**THE TASK**
Pick every line from the data below that contains the string "orthorhombic" and copy it.

━━━ RECORDS FOR THIS EXERCISE

{"compound": "orthorhombic TiBaO3", "system": "(001)-plane biaxial strain: +1.2%", "method": "rigid-ion Morse (force field)", "remark": "doubtful", "strain energy per atom [meV atom⁻¹]": 3.858, "avg. in-plane stress (+ = tension) [GPa]": 3.966}
{"compound": "In2TlAlSb4 (indium thallium aluminum antimonide)", "space_group": "No. 115", "method": "MACE-MPA-0 (machine-learned potential)", "formation energy from the elements [eV atom⁻¹]": -0.06}
{"compound": "Zn2Mg2S3Se", "space_group": "No. 156", "method": "GGA-PBEsol", "K_0 [GPa]": 64}
{"compound": "hexagonal close-packed Pd", "system": "applied [1-100]–[0001] shear of +6.75%", "method": "GGA-PBEsol", "lowest optical-branch frequency at the BZ center (negative for an imaginary mode) [cm^-1]": 57.94}
{"compound": "BiSnSbSe4", "space_group": "No. 160", "system": "uniaxially strained by -2% along [0001]", "method": "WC", "density of states within about 0.2 eV of the Fermi energy [states/eV per atom]": 0.347}
{"compound": "Cu2Sb-type Mn2Sb", "system": "uniaxially strained by -1.5% along [001]", "experimental value": "unstrained Mn2Sb (P4/nmm): volume 18.17 Å³/atom (diffraction)", "method": "GGA-PBE", "mean atomic volume [A^3/atom]": 16.3}
{"compound": "PdTaNbS6 (palladium tantalum niobium sulfide)", "system": "freestanding sheet", "method": "GGA-PBEsol", "density of states within about 0.2 eV of the Fermi energy [states/eV per atom]": 0.154}
{"compound": "TiS (titanium sulfide)", "space_group": "No. 187", "system": "uniaxially strained by +1% along [0001]", "method": "GFN1-xTB (tight binding)", "lowest optical-branch frequency at the BZ center (negative for an imaginary mode) [cm^-1]": 239.7}
{"compound": "InGaAl2N4 (indium gallium aluminum nitride)", "space_group": "No. 111", "method": "r²SCAN+D3(BJ)", "lowest optical-branch frequency at the BZ center (negative for an imaginary mode) [cm^-1]": 160.1, "mean clamped-ion dielectric constant": 5.175, "long-wavelength index of refraction (isotropic average)": 2.275}
{"compound": "B2 AlCo", "space_group": "No. 221", "method": "DFT-LDA", "density of states within about 0.2 eV of the Fermi energy [states/eV per atom]": 0.403, "Fermi velocity averaged over the Fermi surface [10⁵ m/s]": 3.402}
{"compound": "orthorhombic Ni3Sb", "system": "uniaxially strained by +2% along [001]", "method": "GGA-PBE", "average transverse strain [%]": -0.677}
{"compound": "Ru-Rh compound Ru9Rh", "space_group": "No. 187", "system": "(0001)-plane biaxial strain: -3%, cell clamped out of plane", "method": "GFN1-xTB (tight binding)", "strain energy per atom [meV atom⁻¹]": 46.33, "avg. in-plane stress (+ = tension) [GPa]": -19.56}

━━━━━━

**TASK SOLUTION**
{"compound": "orthorhombic TiBaO3", "system": "(001)-plane biaxial strain: +1.2%", "method": "rigid-ion Morse (force field)", "remark": "doubtful", "strain energy per atom [meV atom⁻¹]": 3.858, "avg. in-plane stress (+ = tension) [GPa]": 3.966}
{"compound": "orthorhombic Ni3Sb", "system": "uniaxially strained by +2% along [001]", "method": "GGA-PBE", "average transverse strain [%]": -0.677}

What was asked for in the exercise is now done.